• ACTION ITEM: Within the records below is a range that opens at the line with "Calculations on BaSrRu2O6" and closes at the line with "Calculations on CrSeTe". Return that range word for word, both ends included, and only that range.

══════════

Simulation summary

With r²SCAN, we obtain for dilute O substituting for C (O_C) in hexagonal WC (remark: with a chemical potential of -0.35 eV for the replaced atom) an impurity solution energy relative to its pure element of -2.51 eV.
Calculations on a dilute Fe solute in TiAl3 (space group I4/mmm, No. 139) with r²SCAN (remark: it replaces Ti; with a chemical potential of -1.75 eV for the replaced atom) yield an impurity solution energy relative to its pure element of -0.15 eV.
Calculations on a dilute Cu solute in beta-WB (space group Cmcm, No. 63) with r²SCAN (remark: it replaces W; with a chemical potential of -0.35 eV for the replaced atom) yield an impurity solution energy relative to its pure element of 0.97 eV.
With r²SCAN, we obtain for a dilute Ag solute in L12 Mn3Ge (space group Pm-3m, No. 221) (remark: it replaces Mn; with a chemical potential of -0.05 eV for the replaced atom) an impurity solution energy relative to its pure element of 0.84 eV.
Calculations on dilute B substituting for Ge (B_Ge) in TiNiSi-type MnCoGe with r²SCAN (remark: with a chemical potential of 0.0 eV for the replaced atom) yield an impurity solution energy relative to its pure element of 0.37 eV.
Calculations on a dilute As solute in SrPtGe (space group P2_13, No. 198) with r²SCAN (remark: it replaces Ge; with a chemical potential of -1.19 eV for the replaced atom) yield an impurity solution energy relative to its pure element of -1.59 eV.
Calculations on a dilute Sn solute in La2Ni2In (space group Pbam) with r²SCAN (remark: it replaces In; with a chemical potential of -1.18 eV for the replaced atom) yield an impurity solution energy relative to its pure element of -1.58 eV.
Calculations on a dilute Ru solute in SrCu4Sn2 (space group I4/mcm, No. 140) with r²SCAN (remark: it replaces Cu; with a chemical potential of 0.0 eV for the replaced atom) yield an impurity solution energy relative to its pure element of 0.50 eV.
With r²SCAN, we obtain for a dilute Cu solute in B1 ZrN (remark: it replaces Zr; with a chemical potential of -2.72 eV for the replaced atom) an impurity solution energy relative to its pure element of 1.37 eV.
With r²SCAN, we obtain for a dilute Sb solute in tetragonal Pt2Si (remark: it replaces Si; with a chemical potential of -1.88 eV for the replaced atom) an impurity solution energy relative to its pure element of 0.21 eV.
Calculations on a dilute B solute on Si's site in NiPtSi2 (space group P21/m) with r²SCAN (remark: with a chemical potential of -0.37 eV for the replaced atom) yield an impurity solution energy relative to its pure element of 1.09 eV.
Calculations on a dilute Sn solute in HfRhGa (space group P-62m, No. 189) with r²SCAN (remark: it replaces Ga; with a chemical potential of -0.73 eV for the replaced atom) yield an impurity solution energy relative to its pure element of -0.60 eV.
Calculations on a dilute Sn solute in Eu2Mn5Al12 (space group R-3m, No. 166) with r²SCAN (remark: it replaces Mn; with a chemical potential of -0.49 eV for the replaced atom) yield an impurity solution energy relative to its pure element of 0.32 eV.
With r²SCAN, we obtain for a dilute B solute on Si's site in FeB-type HfSi (space group Pnma) (remark: with a chemical potential of -0.93 eV for the replaced atom) an impurity solution energy relative to its pure element of -0.26 eV.
Calculations on a dilute W solute in 3R-NbSe2 (space group R3m, No. 160) with r2SCAN+rVV10 (remark: it replaces Nb; with a chemical potential of -2.66 eV for the replaced atom) yield an impurity solution energy relative to its pure element of -1.33 eV.
Calculations on a dilute As solute in SnGe7 (space group P-43m) with r²SCAN (remark: it replaces Sn; with a chemical potential of 0.0 eV for the replaced atom) yield an impurity solution energy relative to its pure element of 0.26 eV.
Calculations on a dilute Si solute in Bi-I with r2SCAN+rVV10 (remark: it replaces Bi) yield an impurity solution energy relative to its pure element of 1.13 eV, a heat of solution ΔH_sol at the solubility limit of 1.13 eV and a volume difference relative to the pure host of -18.1 Å³ per solute atom.
With r²SCAN, we obtain for a dilute Sc solute in γ-Mg17Al12 (remark: it replaces Mg; with a chemical potential of -0.03 eV for the replaced atom) an impurity solution energy relative to its pure element of -1.39 eV.
With r²SCAN, we obtain for a dilute Cu solute in Hf3TiN4 (space group Pm-3m) (remark: it replaces Ti; with a chemical potential of -2.13 eV for the replaced atom) an impurity solution energy relative to its pure element of 0.98 eV.
Calculations on a dilute In solute in CaZn2 (space group P63/mmc) with r²SCAN (remark: it replaces Zn; with a chemical potential of -0.34 eV for the replaced atom) yield an impurity solution energy relative to its pure element of -0.70 eV.
With r²SCAN, we obtain for a dilute Si solute in cubic ScB12 (remark: it replaces B; with a chemical potential of -0.02 eV for the replaced atom) an impurity solution energy relative to its pure element of 1.41 eV.
With r²SCAN, we obtain for a dilute Rh solute in beta-NiAl (remark: it replaces Ni; with a chemical potential of -0.83 eV for the replaced atom) an impurity solution energy relative to its pure element of -1.56 eV.
Calculations on a dilute Se solute in MnGe (space group P2_13, No. 198) with r²SCAN (remark: it replaces Ge; with a chemical potential of 0.0 eV for the replaced atom) yield an impurity solution energy relative to its pure element of 0.10 eV.
With r²SCAN, we obtain for a dilute Cu solute in MAX-phase Ti2GaC (remark: it replaces Ga; with a chemical potential of -0.89 eV for the replaced atom) an impurity solution energy relative to its pure element of 0.86 eV.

Calculations on HfSi2Zr [No. 47] with DFT-r2SCAN (remark: doubtful) yield an average Fermi velocity of 4.075 10⁵ m/s.
Calculations on Ge3Si5 [No. 215] with r2SCANh yield a calculated energy gap of 1.14 eV.
Calculations on Pb4S3Se [No. 221] with WC (remark: doubtful: the gap is so narrow that the bands may be crossed or inverted) yield a calculated direct gap E_g,dir of 0.060 eV.
Calculations on CCrTaV [No. 164] (under 3 GPa pressure) with DFT (LDA) yield a volume change of -1.142 %.
With DFT-r2SCAN, we obtain for Ruddlesden–Popper FFeO3Sr2 (ferromagnetic) (remark: doubtful: it includes the strain energy of another functional's geometry) a formation enthalpy of -2.86 eV atom⁻¹.
Experiment gives Na (Im-3m) a plasma energy of 5.7 eV (by fitting optical data). With PW91, we obtain for Na [Fm-3m] a D(E) averaged from about 0.2 eV below to about 0.2 eV above E_F of 0.443 states/eV per atom, an average Fermi velocity of 11.06 10⁵ m/s, a free-carrier plasma energy averaged over all directions of 6.127 eV, a bulk resistivity × MFP, directional mean of 14.03 10⁻¹⁶ Ω m² and an E − E_bcc of 3.77 meV per atom.
Calculations on Co2FeNi [No. 139] with EAM (force field) yield an atomic volume of 11.2 Å³ per atom.
Calculations on NaLuTi2O6 [Amm2] (at 5 GPa) with DFT-HSE06 yield a calculated direct gap E_g,dir of 4.467 eV.
Calculations on I3P3Sb4 [No. 6] (under 1 GPa pressure) with MACE-MPA-0 (machine-learned potential) (remark: doubtful: it relaxed to a cell whose proportions differ from the given one's by over 8%) yield an atomic volume of 32.3 Å³ per atom.
Calculations on GaIn5P6 [No. 157] with PET-OMAD-S (machine-learned potential) yield a bulk modulus B of 66 GPa.
With PBE+D3(BJ), we obtain for Mg2O4Si [No. 164] (ε_[0001] = +1%, uniaxial) a hole effective mass m_h* harmonically averaged over directions of 3.617 m0.
Calculations on CrFe3O8V2 [No. 166] with DFT-r2SCAN yield a magnetization M of 1.35 Bohr magnetons per atom.
With DFT-r2SCAN, we obtain for O6Pb2TiZr [No. 99] (+2.4% (001) biaxial strain, out-of-plane dimension fixed) a calculated direct gap E_g,dir of 2.420 eV.
Calculations on RbInS2 [I-42d] (at 4.5 GPa) with DFT-r2SCAN yield a calculated energy gap of 2.40 eV.
Calculations on Ti2PtCu [P4mm] with DFT-PBEsol yield an atomic volume of 14.6 Å³ per atom.
With DFT-PBE, we obtain for Mo4N6RuZr [No. 156] (ε_[1-100] = -2%, uniaxial) a calculated energy gap of 0.00 eV.
Calculations on Al3Cu [No. 166] with DFT-PBE yield an atomic volume of 15.2 Å³ per atom.
Calculations on BaSrRu2O6 [Imm2] with DFT-r2SCAN (remark: doubtful: it includes the strain energy of another functional's geometry) yield a formation enthalpy of -2.00 eV atom⁻¹.
With LAK, we obtain for NiPd [No. 221] a magnetization M of 0.58 Bohr magnetons per atom.
Calculations on N4NbSc3 [No. 221] with DFT-PBEsol yield a bulk modulus B of 248 GPa.
Calculations on Fe3Ni8Pt [No. 47] (under biaxial strain of -1.5% in the (001) plane) with DFT-PBEsol yield a distance from Pt to its farthest first-shell neighbor of 2.579 Å and an out-of-plane strain normal to (001) of 1.757 %.
With DFT-PBE, we obtain for PbCdSeTe [R3m] (+1.2% biaxial strain in the (10-10) plane) a unit cell dimension c of 21.54 Å, a D_calc of 7.375 g/cc, an average nearest-neighbor distance of 2.988 Å, a shortest Te–neighbor distance in the first coordination shell of 3.045 Å, a distance from Te to its farthest first-shell neighbor of 3.255 Å and an out-of-plane strain normal to (10-10) of -1.159 %.
With DFT-PBE, we obtain for Hg2SeTe [P3m1] (remark: doubtful: it includes the strain energy of another functional's geometry) a formation enthalpy of -0.13 eV atom⁻¹.
Calculations on CrSeTe [No. 156] (+0.75% [0001]/[11-20] shear strain) with rev-vdW-DF2 yield a D(E) averaged from about 0.2 eV below to about 0.2 eV above E_F of 0.526 states/eV per atom, an average Fermi velocity of 4.315 10⁵ m/s, a near-E_F spin polarization of 55.53 %, a largest single-site spin moment (m_max) of 2.581 μB, a strain energy per atom of 0.071 meV per atom and a shear component of the stress tensor of 0.134 GPa.
With PBE+D3, we obtain for AlGa7Sb8 [No. 115] (remark: doubtful: the gap is so narrow that the bands may be inverted) a hole effective mass m_h* harmonically averaged over directions of 0.045 m0.
Calculations on antifluorite Li2Te (ε_[001] = -4.5%, uniaxial) with DFT-PBEsol yield a static dielectric constant κ of 8.2.
Calculations on Li5Sb [No. 155] with LAK yield a calculated energy gap of 0.00 eV.
With DFT (LDA), we obtain for InTe [C2/m] a minimum optical phonon frequency ω_min at the Γ point (imaginary modes negative) of 48.07 cm⁻¹.
Calculations on NiPt3Si4 [No. 107] with MACE-MPA-0 (machine-learned potential) yield an atomic volume of 13.8 Å³ per atom.
Calculations on Ge3Si2Sn [No. 119] (under biaxial strain of +2% in the (001) plane) with DFT-PBE yield a minimum optical phonon frequency ω_min at the Γ point (imaginary modes negative) of 61.73 cm⁻¹.
Calculations on BiO3Sc [No. 9] (under biaxial strain of -1.2% in the (100) plane) with DFT-PBEsol yield a cell length a of 9.885 Å, a lattice constant b of 5.713 Å, a unit cell dimension c of 9.901 Å, a D_calc of 7.545 g/cc, an average nearest-neighbor distance of 2.100 Å and a shortest O–neighbor distance in the first coordination shell of 2.068 Å.
With DFT-PBE, we obtain for GaN4Sc3 [No. 47] a D_calc of 4.848 g/cc, an average nearest-neighbor distance of 2.214 Å, a cell length a of 3.160 Å, a lattice constant b of 4.506 Å, a unit cell dimension c of 6.269 Å and a mean distance between the gallium site and the 6 closest atoms of 2.217 Å.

[r²SCAN] RbGeO6I (P312), neutral rubidium self-interstitial, 27-atom host supercell: largest displacement of a host atom = 0.427 Å
[r2SCAN+rVV10] Ga4Se3S (C2/m): ΔHf = -0.71 eV per atom
[r²SCAN] Ga8As5SeSb2 (C2), pair in the far arrangement: minimum Se–Se separation = 5.700 Å
[HSE] SrCrF4 (I4/mcm), neutral strontium self-interstitial, 24-atom cell, chemical potentials of the pure elements: formation enthalpy = 2.07 eV
[BEEF-vdW] Mg3Zn5S5Te3 (P3m1), Ga substituting for Zn (site 5 of 5), 1 in 15 (remark: doubtful: the moment doesn't fit the electron count, so bands are partly filled on this k-mesh): M_tot per cell = 0.872 μ_B, largest local magnetic moment (spin contribution) = 0.166 μ_B
[HSE] NiAu2Sn4 (001) (C2/m), 11.5 Å thick: computed E_gap = 0.00 eV
[RS-DDH] MgAl2TiO6 (R3), sulfur at the oxygen position (site 1 of 2), 1 out of 24: computed maximum bandgap in the neighbourhood of the Fermi energy = 4.797 eV, computed energy gap between occupied and unoccupied states = 4.797 eV
[HSE] Mn3Ir (111) (Pm-3m), 6.2 Å thick (remark: doubtful: the run may have ended in a false, metastable or unconverged electronic or spin state): work function Φ = 4.94 eV
[r²SCAN] Th2N2Se (P-3m1): computed lowest direct band-gap energy E_dir = 1.889 eV
[r2SCAN+rVV10] Ru2NiCu (110) (P4/mmm), 5.4 Å thick: electronic density of states near the Fermi level (within about 0.2 eV) = 1.484 states/eV per atom
[GGA-PBEsol] Cr5WOs2S8 (P1): electronic density of states near the Fermi level (within about 0.4 eV) = 0.465 states/eV per atom, Hill shear modulus = 78.88 GPa, polycrystalline Young's modulus (Hill) = 206.4 GPa, frequency of the highest optical mode at Γ in the computed cell = 520.8 cm^-1, mixing energy relative to W3OsS4 and Cr3OsS4 in the P-1 structure = 0.905 meV/atom, VRH Poisson's ratio = 0.308
[PET-OMat-S+D3(BJ) (machine-learned potential)] Na2PtI6 (R-3) (remark: without LO-TO splitting): top zone-centre optical mode = 174 cm^-1
[r2SCAN+D3(BJ)] CdI2-type SiS2 (P-3m1), ruthenium at the silicon position, 1 out of 9: M_tot per cell = 2 μ_B, largest local magnetic moment (spin contribution) = 1.160 μ_B
[optB88-vdW] RuPt2 (001) (I4/mmm), 11.7 Å thick: electronic density of states near the Fermi level (within about 0.2 eV) = 1.336 states/eV per atom
[HSE] AlSnS2 (100) (I4/mcm), 7.8 Å thick: computed E_gap = 0.00 eV
[GGA-PBEsol] K2BaThS4 (P2/m), niobium at the thorium position, 1 out of 4: M_tot per cell = 1 μ_B, largest local magnetic moment (spin contribution) = 0.595 μ_B
[B3PW91] Rb3TeF (Pm-3m): computed E_gap = 3.32 eV
[MACE-MPA-0 (machine-learned potential)] Cd6SnO8 (Fm-3m), neutral vacancy on the oxygen sublattice (6-fold site), 30-atom cell, chemical potentials of the pure elements: formation enthalpy = 3.45 eV
[HSE] Mg2CdSe2Te (100) (Cmc21), 19.6 Å thick: electron affinity (EA) = 3.39 eV
[GGA-PBEsol] Y2RhSi2, film, in (100) orientation,, roughly 13 angstroms thick, using the ordered phase's crystallographic axes, outermost yttrium atoms replaced by lanthanum: average nearest-neighbor distance = 2.660 Å, z_max − z_min of the atomic positions = 12.26 Å, substituent–host NN distance in the slab = 3.018 Å
[r2SCAN+D4] LuSeO3F (010) (P21/m), 10.3 Å thick (remark: doubtful: it includes the strain energy of another functional's geometry): E_surf = 0.61 J m-2
[GGA-PBEsol] 6H-BaFeO3, chlorine at the iron position (site 2 of 2), 1 out of 6: substitution energy E_sub = 7.02 eV
[r2SCAN+SOC] TaW4 (100) (I4/m), 10.7 Å thick: electronic density of states near the Fermi level (within about 0.2 eV) = 0.682 states/eV per atom
[HSE] TaS2, bromine at the sulfur position in a sheet, 1 out of 24: work function Φ = 5.30 eV
[r²SCAN] scheelite-type YVO4, germanium at the vanadium position, Ge doping level: 12.5%: M_tot per cell = 1 μ_B, largest local magnetic moment (spin contribution) = 0.137 μ_B
[r²SCAN] Ge2SeTe (Cm), arsenic at the tellurium position (site 2 of 2), As doping level: 12.5%: computed maximum bandgap in the neighbourhood of the Fermi energy = 0.435 eV, computed energy gap between occupied and unoccupied states = 0.000 eV
[DFT-LDA] Sb2SeTe2, sheet: electron affinity (EA) = 4.86 eV
[rVV10] HfTiPt2Se8 (C2), sheet, 1 layer (remark: doubtful: the cells may differ in a second way, such as a distortion that only some of them made, so their differences needn't come from the stated change): average nearest-neighbor distance = 2.540 Å
[HSE12s] Ni5Si, (010) film, about 11 Å thick, with Pt for the outermost Ni: electronic density of states near the Fermi level (within about 0.2 eV) = 0.217 states/eV per atom, spin polarization P close to the Fermi level = 7.50 %, largest local magnetic moment (spin contribution) = 1.026 μ_B
[GGA-PBEsol] SbVO4 (I41md), neutral vacancy on the oxygen sublattice (next to 1 Sb and 2 V), 24-atom host supercell (remark: doubtful: the moment doesn't fit the electron count, so bands are partly filled on this k-mesh): electronic density of states near the Fermi level (within about 0.4 eV) = 0.353 states/eV per atom, spin polarization P close to the Fermi level = 72.71 %, M_tot per cell = 6.276 μ_B, largest local magnetic moment (spin contribution) = 1.483 μ_B
[GGA-PBEsol] Cd2HgZnS4 (P-4m2), phosphorus at the sulfur position (next to 2 Cd and 2 Hg), 1 out of 16 (remark: doubtful): M_tot per cell = 0.333 μ_B, largest local magnetic moment (spin contribution) = 0.064 μ_B
[r²SCAN] SrIrZn2 (R3m), yttrium at the strontium position, 1 out of 8: cell length a = 4.347 Å, c = 15.94 Å, mean dopant-site bond length (CN = 11) = 3.214 Å, volume change per atom = -1.550 %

══════════

• ANSWER TO THIS TASK:
Calculations on BaSrRu2O6 [Imm2] with DFT-r2SCAN (remark: doubtful: it includes the strain energy of another functional's geometry) yield a formation enthalpy of -2.00 eV atom⁻¹.
With LAK, we obtain for NiPd [No. 221] a magnetization M of 0.58 Bohr magnetons per atom.
Calculations on N4NbSc3 [No. 221] with DFT-PBEsol yield a bulk modulus B of 248 GPa.
Calculations on Fe3Ni8Pt [No. 47] (under biaxial strain of -1.5% in the (001) plane) with DFT-PBEsol yield a distance from Pt to its farthest first-shell neighbor of 2.579 Å and an out-of-plane strain normal to (001) of 1.757 %.
With DFT-PBE, we obtain for PbCdSeTe [R3m] (+1.2% biaxial strain in the (10-10) plane) a unit cell dimension c of 21.54 Å, a D_calc of 7.375 g/cc, an average nearest-neighbor distance of 2.988 Å, a shortest Te–neighbor distance in the first coordination shell of 3.045 Å, a distance from Te to its farthest first-shell neighbor of 3.255 Å and an out-of-plane strain normal to (10-10) of -1.159 %.
With DFT-PBE, we obtain for Hg2SeTe [P3m1] (remark: doubtful: it includes the strain energy of another functional's geometry) a formation enthalpy of -0.13 eV atom⁻¹.
Calculations on CrSeTe [No. 156] (+0.75% [0001]/[11-20] shear strain) with rev-vdW-DF2 yield a D(E) averaged from about 0.2 eV below to about 0.2 eV above E_F of 0.526 states/eV per atom, an average Fermi velocity of 4.315 10⁵ m/s, a near-E_F spin polarization of 55.53 %, a largest single-site spin moment (m_max) of 2.581 μB, a strain energy per atom of 0.071 meV per atom and a shear component of the stress tensor of 0.134 GPa.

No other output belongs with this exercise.